But opponents said it punishes law-abiding gun owners with a blanket waiting period, including people who have already passed background checks to gain a concealed-carry license, off-duty law enforcement officers and people who immediately pass their background checks.

“Ninety percent of background checks result in immediate ‘proceed with sale’ response from the FBI,” said Tara Micha, a National Rifle Association representative. “It makes no sense to impose a waiting period on these 90% of gun buyers.”

Several public commenters also said it could limit people’s abilities to defend themselves.

The 14-day period — defined as 14 “business” days — was also questioned by Rep. John Block, R-Alamogordo, as an extension, making the waiting period longer than Hawaii’s, saying it would unfairly affect rural New Mexicans who have to drive long distances to purchase weapons.

Committee members Reps. Liz Thomson, D-Albuquerque, Angelica Rubio, D-Las Cruces, and Joanne Ferrary, D-Las Cruces, voted yes with Romero, while Block and Stefani Lord, R-Sandia Park, voted against. Block and Lord have introduced legislation to remove background checks for firearm purchases.

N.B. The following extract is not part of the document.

First-principles data

formula & symmetry & system & functional & remark & result \\
\hline
ZnInGaO4 (indium gallium zinc oxide) & R3m & Ca_{In} & r²SCAN with HSE06 band edges + a polaron self-interaction correction & may be too deep; the host's gap may be too narrow; this method missed its lab check & (0/1-) CTL above the VBM 0.65 eV; (0/1-) CTL below the CBM 2.38 eV \\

The proposed legislation is one of a series of bills targeting gun violence in the state. In the same House committee, two other gun control measures — a ban on gas-powered semi-automatic firearms throughout the state and a minimum age to purchase an automatic firearm, semi-automatic firearm, or large-capacity ammunition feeding device — were also scheduled for discussion and vote.

Both were passed, also on a party line vote, Thursday evening. The meeting lasted nearly six hours.

On Wednesday, a bill that prohibits firearms within 100 feet of a polling place passed the Senate Rules Committee 7-4.